Chaim Potok is probably my favourite author, and certainly the Chosen is my favourite novel so I was please to find a Potok novel that I was yet to read. Structurally Old Men at Midnight, is formed out of three loosely interconnected novellas each centred around the 'heroin' Davita. Any Potok fan will recognise many of the themes and tropes of the whole novel and of the individual novellas. However they are refreshingly new, there is not a central theme of religious crisis. And the hero is female, although she takes a back seat to the three men whose stories she hears (and creates?).
The first story the Ark builder, is the most recognisably Potokian. Set in post war New York: Brown stone houses, hassidic vs. non-hasidic orthodoxy yiddish culture meets America. In this story, Divita (the a Teenager) teaches English to a Holocaust survivor, who slow opens up to her and tells his story. Themes are: Memory, survival, evil, the holocaust, art and the cathartic power of stories and story telling.

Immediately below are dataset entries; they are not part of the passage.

Relaxed structures: Pm-3n V3Sn(110) on F-43m CdS(110)

2 cells of V3Sn(110) on 3 of CdS(110), with [1-10] along [1-1-2]; the film is strained by +3.0% and +3.0% in the plane and −3.2% along its normal. The learned potential PET-MAD placed the film on the substrate, for up to three pairs of terminations. DFT then relaxed up to 6 Å on each side of the interface, with the rest of the substrate held and the rest of the film rigid, and the same atoms of each slab alone.

The interface (33 Cd, 33 S, 16 Sn and 48 V atoms), relaxed in r2SCAN+rVV10:
130
Lattice="4.1451 5.862 0 -8.2902 5.862 0 0 0 48" pbc="T T F"
S -2.065 1.59 6.598
S -6.21 7.452 6.598
S -2.065 7.452 6.598
Cd 0.007 0.443 7.247
Cd -4.138 6.305 7.247
Cd 0.007 6.305 7.247
Cd -2.067 2.965 8.695
Cd 2.078 2.965 8.695
Cd -2.067 8.827 8.695
S -4.14 4.418 8.864
S 0.005 4.418 8.864
S -4.14 10.28 8.864
S -2.069 1.511 10.836
S -6.214 7.373 10.836
S -2.069 7.373 10.836
Cd 0.003 0.048 10.93
Cd -4.142 5.91 10.93
Cd 0.003 5.91 10.93
Cd -2.072 2.931 12.94
Cd 2.072 2.931 12.94
S -4.145 4.396 12.94
S 0 4.397 12.94
Cd -2.072 8.793 12.94
S -4.145 10.258 12.94
Cd 0 0 15.013
S -2.073 1.466 15.013
Cd -4.145 5.862 15.013
Cd 0 5.862 15.013
S -6.218 7.327 15.013
S -2.073 7.328 15.013
Cd -2.072 2.931 17.085
Cd 2.072 2.931 17.085
S -4.145 4.396 17.085
S 0 4.397 17.085
Cd -2.072 8.793 17.085
S -4.145 10.258 17.085
Cd 0 0 19.158
S -2.073 1.466 19.158
Cd -4.145 5.862 19.158
Cd 0 5.862 19.158
S -6.218 7.327 19.158
S -2.073 7.328 19.158
Cd -2.072 2.931 21.23
Cd 2.072 2.931 21.23
S -4.145 4.396 21.23
S 0 4.397 21.23
Cd -2.072 8.793 21.23
S -4.145 10.258 21.23
Cd -0.124 5.993 23.199
S -6.186 7.18 23.183
S 2.039 7.263 23.211
Cd 4.12 5.837 23.31
Cd -4.017 5.873 23.291
S -2.089 7.488 23.482
S 0.091 4.148 24.938
Cd -2.187 3.057 25.063
Cd -5.991 8.65 25.153
S -4.112 10.239 25.331
S -4.192 4.458 25.402
Cd -2.087 8.633 25.955
S -1.598 1.631 27.184
Cd 0.384 4.206 27.334
S -6.064 7.683 27.725
Cd -4.378 5.18 27.825
Cd -4.01 10.309 27.872
S -0.556 6.61 28.512
V 0.061 1.618 28.823
V -1.945 8.406 28.844
V -2.411 3.024 28.883
V 1.864 6.119 28.921
V 1.888 3.439 29.611
V -4.58 7.559 29.602
V -0.54 4.498 29.849
V -2.539 6.166 29.847
V -5.221 4.577 30.465
V -0.085 7.706 30.534
V -4.32 10.624 30.492
V -1.345 1.717 30.678
Sn -6.825 6.888 31.211
Sn -2.72 8.427 31.41
Sn -2.712 3.967 31.458
Sn 1.426 5.424 31.488
V -0.046 3.239 32.141
V -4.271 6.155 32.071
V -5.298 9.069 32.075
V -1.181 6.172 32.16
V -2.687 10.617 33.036
V 3.564 6.176 33.058
V 1.442 7.623 33.115
V -0.65 9.1 33.051
V -6.326 7.616 33.899
V -2.174 4.735 34.004
V 0.893 4.668 34.005
V -3.231 7.617 33.975
Sn -0.628 2.507 34.706
Sn -4.773 5.438 34.706
Sn -0.63 6.902 34.707
Sn -4.775 9.833 34.707
V -3.232 3.22 35.482
V -7.377 6.151 35.482
V 1.975 6.191 35.486
V -2.17 9.122 35.486
V 1.442 3.239 36.394
V -0.63 4.704 36.394
V -2.703 6.17 36.394
V -4.775 7.635 36.394
V -1.169 1.749 37.315
V -5.314 4.679 37.315
V -0.092 7.666 37.315
V -4.237 10.597 37.315
Sn -2.7 3.979 38.046
Sn 1.438 5.431 38.044
Sn -6.845 6.91 38.046
Sn -2.707 8.362 38.044
V -0.067 3.309 38.923
V -1.196 6.106 38.923
V -4.212 6.24 38.923
V -5.341 9.037 38.923
V 3.512 6.17 39.681
V 1.443 7.634 39.678
V -0.633 9.101 39.681
V -2.702 10.565 39.678
V -2.169 4.728 40.6
V 0.912 4.69 40.599
V -3.233 7.621 40.599
V -6.314 7.659 40.6
Sn -0.636 2.494 41.461
Sn -4.781 5.425 41.461
Sn -0.62 6.915 41.461
Sn -4.765 9.846 41.461

The strained slab of Pm-3n V3Sn(110) alone (16 Sn and 48 V atoms), relaxed in r2SCAN+rVV10:
64
Lattice="4.1451 5.862 0 -8.2902 5.862 0 0 0 25.6" pbc="T T F"
V 0.998 6.432 6.436
V -2.553 3.112 6.492
V 0.476 2.444 6.593
V -2.123 8.724 6.652
V 1.875 3.522 7.135
V -4.41 7.631 7.421
V -0.545 4.631 7.518
V -2.511 6.192 7.47
V -1.438 1.757 7.959
V -3.92 10.235 7.968
V -5.295 4.447 8.068
V -0.081 7.661 8.062
Sn -6.813 6.816 8.737
Sn 1.614 5.419 9.008
Sn -2.698 3.917 9.056
Sn -2.528 8.247 9.226
V 0.02 3.197 9.586
V -4.241 6.128 9.652
V -5.128 8.996 9.654
V -1.042 6 9.76
V -2.639 10.579 10.609
V 3.643 6.158 10.656
V 1.517 7.574 10.69
V -0.518 9.084 10.745
V -6.27 7.578 11.434
V 0.946 4.67 11.537
V -2.11 4.684 11.584
V -3.218 7.571 11.663
Sn -0.569 2.48 12.292
Sn -4.714 5.411 12.292
Sn -0.571 6.875 12.293
Sn -4.716 9.806 12.293
V -3.172 3.194 13.068
V -7.317 6.125 13.068
V 2.034 6.164 13.072
V -2.111 9.095 13.072
V 1.501 3.212 13.98
V -0.571 4.677 13.981
V -2.644 6.144 13.98
V -4.716 7.608 13.981
V -1.11 1.722 14.902
V -5.255 4.653 14.902
V -0.033 7.639 14.901
V -4.178 10.57 14.901
Sn -2.64 3.952 15.632
Sn 1.497 5.404 15.63
Sn -6.785 6.883 15.632
Sn -2.648 8.335 15.63
V -0.008 3.282 16.509
V -1.136 6.079 16.509
V -4.153 6.213 16.509
V -5.281 9.01 16.509
V 3.571 6.144 17.267
V 1.503 7.608 17.265
V -0.574 9.075 17.267
V -2.642 10.539 17.265
V -2.11 4.701 18.187
V 0.972 4.664 18.185
V -6.255 7.632 18.187
V -3.173 7.595 18.185
Sn -0.577 2.467 19.047
Sn -4.722 5.398 19.047
Sn -0.56 6.889 19.047
Sn -4.705 9.82 19.047

The interface (33 Cd, 33 S, 16 Sn and 48 V atoms), relaxed in r2SCAN+rVV10:
130
Lattice="4.1451 5.862 0 -8.2902 5.862 0 0 0 50.4" pbc="T T F"
S -2.065 1.59 7.592
S -6.21 7.452 7.592
S -2.065 7.452 7.592
Cd 0.007 0.443 8.241
Cd -4.138 6.305 8.241
Cd 0.007 6.305 8.241
Cd -2.067 2.965 9.689
Cd 2.078 2.965 9.689
Cd -2.067 8.827 9.689
S -4.14 4.418 9.858
S 0.005 4.418 9.858
S -4.14 10.28 9.858
S -2.069 1.511 11.83
S -6.214 7.373 11.83
S -2.069 7.373 11.83
Cd 0.003 0.048 11.924
Cd -4.142 5.91 11.924
Cd 0.003 5.91 11.924
Cd -2.072 2.931 13.934
Cd 2.072 2.931 13.934
S -4.145 4.396 13.934
S 0 4.397 13.934
Cd -2.072 8.793 13.934
S -4.145 10.258 13.934
Cd 0 0 16.006
S -2.073 1.466 16.006
Cd -4.145 5.862 16.006
Cd 0 5.862 16.006
S -6.218 7.327 16.006
S -2.073 7.328 16.006
Cd -2.072 2.931 18.079
Cd 2.072 2.931 18.079
S -4.145 4.396 18.079
S 0 4.397 18.079
Cd -2.072 8.793 18.079
S -4.145 10.258 18.079
Cd 0 0 20.152
S -2.073 1.466 20.152
Cd -4.145 5.862 20.152
Cd 0 5.862 20.152
S -6.218 7.327 20.152
S -2.073 7.328 20.152
Cd -2.072 2.931 22.224
Cd 2.072 2.931 22.224
S -4.145 4.396 22.224
S 0 4.397 22.224
Cd -2.072 8.793 22.224
S -4.145 10.258 22.224
Cd 0.187 6.116 24.068
S -2.137 7.174 24.144
Cd -4.272 5.881 24.208
Cd 4.004 5.85 24.322
S -6.318 7.342 24.348
S -1.981 1.688 24.498
S -4.3 4.115 25.976
S -0.104 4.673 26.098
Cd -2.173 8.501 26.209
Cd 1.813 3.103 26.299
S -4.095 10.169 26.491
Cd -2.142 3.283 27.119
Cd -5.689 5.628 27.468
Cd -0.323 5.491 28.439
Cd -4.569 8.31 28.399
S -1.601 8.048 28.892
Sn 0.937 2.881 29.309
Sn -3.246 5.546 29.375
S 1.448 7.227 29.713
S -3.356 10.558 29.869
V -1.611 3.486 30.055
V -5.802 6.495 30.069
V -0.587 0.663 30.22
V -5.258 3.968 30.252
V -1.109 6.699 30.939
V -3.155 8.128 30.917
V 1.008 5.222 31.059
V -5.215 9.625 31.098
V -2.663 2.237 31.875
V 0.361 2.172 31.855
V -3.794 5.113 31.937
V -6.781 5.165 32.004
Sn -1.15 4.434 32.632
Sn -5.283 7.364 32.651
Sn -1.118 8.793 32.746
Sn 3.032 5.916 32.786
V 1.464 3.718 33.43
V -2.683 6.645 33.434
V 0.401 6.578 33.459
V -3.776 9.496 33.496
V -1.122 2.257 34.395
V -3.182 3.689 34.403
V -5.263 5.176 34.386
V -7.323 6.628 34.431
V 2.495 5.125 35.284
V -0.588 5.16 35.282
V -4.733 8.091 35.282
V -1.65 8.056 35.284
Sn 0.954 2.944 36.061
Sn -3.191 5.875 36.061
Sn 0.951 7.34 36.062
Sn -3.194 10.271 36.062
V -0.589 0.766 36.841
V -4.734 3.697 36.841
V -1.65 3.658 36.837
V -5.795 6.589 36.837
V 0.931 5.135 37.665
V -1.12 6.586 37.666
V -3.214 8.066 37.665
V -5.265 9.517 37.666
V 0.416 2.188 38.705
V -2.646 2.256 38.687
V -3.729 5.119 38.705
V -6.791 5.187 38.687
Sn 2.986 5.823 39.325
Sn -1.159 8.754 39.325
Sn -1.099 4.438 39.373
Sn -5.244 7.369 39.373
V 0.391 6.554 40.305
V -3.754 9.485 40.305
V 1.525 3.756 40.452
V -2.62 6.687 40.452
V -3.236 3.666 40.95
V -7.382 6.597 40.95
V -1.113 2.167 40.952
V -5.259 5.098 40.952
V -0.51 5.307 41.842
V -4.655 8.238 41.842
V 2.559 5.221 41.887
V -1.586 8.152 41.887
Sn 1.01 7.427 42.851
Sn -3.135 10.358 42.851

The strained slab of Pm-3n V3Sn(110) alone (16 Sn and 48 V atoms), relaxed in r2SCAN+rVV10:
64
Lattice="4.1451 5.862 0 -8.2902 5.862 0 0 0 26.88" pbc="T T F"
Sn 0.909 2.912 6.66
Sn -3.242 5.847 6.66
V -1.356 1.401 7.531
V -3.909 3.207 7.531
V -1.551 3.837 7.541
V -5.935 6.43 7.731
V 0.854 5.103 8.515
V -1.159 6.525 8.514
V -3.275 7.884 8.531
V -5.449 9.421 8.531
V -6.735 5.298 9.036
V -2.677 2.242 9.287
V 0.379 2.201 9.263
V -3.735 5.11 9.263
Sn 3.024 5.904 10.013
Sn -1.125 8.838 10.013
Sn -1.186 4.351 10.161
Sn -5.311 7.31 10.204
V -3.736 9.538 10.711
V 1.45 3.722 10.786
V -2.658 6.627 10.786
V 0.35 6.523 10.855
V -1.138 2.182 11.813
V -3.246 3.672 11.812
V -5.269 5.1 11.791
V -7.408 6.612 11.79
V 2.48 5.136 12.654
V -0.603 5.172 12.652
V -4.748 8.103 12.652
V -1.665 8.067 12.654
Sn 0.939 2.956 13.431
Sn -3.206 5.887 13.431
Sn 0.936 7.351 13.432
Sn -3.209 10.282 13.432
V -0.604 0.778 14.211
V -4.749 3.709 14.211
V -1.665 3.669 14.208
V -5.81 6.6 14.208
V 0.916 5.146 15.035
V -1.135 6.598 15.036
V -3.229 8.077 15.035
V -5.28 9.529 15.036
V 0.401 2.199 16.075
V -2.66 2.268 16.057
V -3.744 5.13 16.075
V -6.806 5.199 16.057
Sn -1.114 4.45 16.743
Sn 2.971 5.834 16.695
Sn -5.259 7.381 16.743
Sn -1.174 8.765 16.695
V 0.376 6.565 17.675
V -3.769 9.496 17.675
V 1.51 3.767 17.823
V -2.635 6.698 17.823
V -1.128 2.179 18.323
V -3.251 3.677 18.32
V -5.274 5.109 18.323
V -7.397 6.608 18.32
V -0.525 5.318 19.212
V -4.67 8.249 19.212
V 2.544 5.232 19.257
V -1.601 8.163 19.257
Sn 0.995 7.438 20.221
Sn -3.15 10.369 20.221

There are many links here with Potok's other works, although cultural back grounds were somewhat different.
1st person Divita.
The Second story 'The War Doctor' a defector from Stalin's Russia recounts, in letter form his actives during the war and as an officer in KGB. Again there are links to some of Potok's other works: Notably 'My Name is Asher Lev', and 'The gift of Asher Lev'.
Themes are: Memory, Totalitarianism, Russia, Academic, Evil, and again the Power of Story telling.
Complex: Short intro third person, then first person from perspective of KGB officer.
Third Story: 'The Trope teacher', an academic of war, writes about the author who moves in next door. She (Davita) engages him in conversation and draws out his, story (Holocaust related again). This story is highly symbolic and resonant with pain and lose.
Themes: Memory, lose, evil, academics. The power of stories and the negtive power of silence.
first person: the academic.
My ideas:
Only the first story is 'genuine', the other two are stories written by the writer herself. (So stories within stories). There is a progression from the more simply narrative-though to the highly symbolic and complex final story. As time moves (40's, 50's and 90's).
I would say that this is most literary of Potok's novels and not necessarily the most straightforwardly readable. It is nevertheless very enjoyable and in fact readable if you are prepared to give it time.
I would advice that maybe start with another of his other works and built towards this more technically challenging texts such as this and 'In the Beginning'.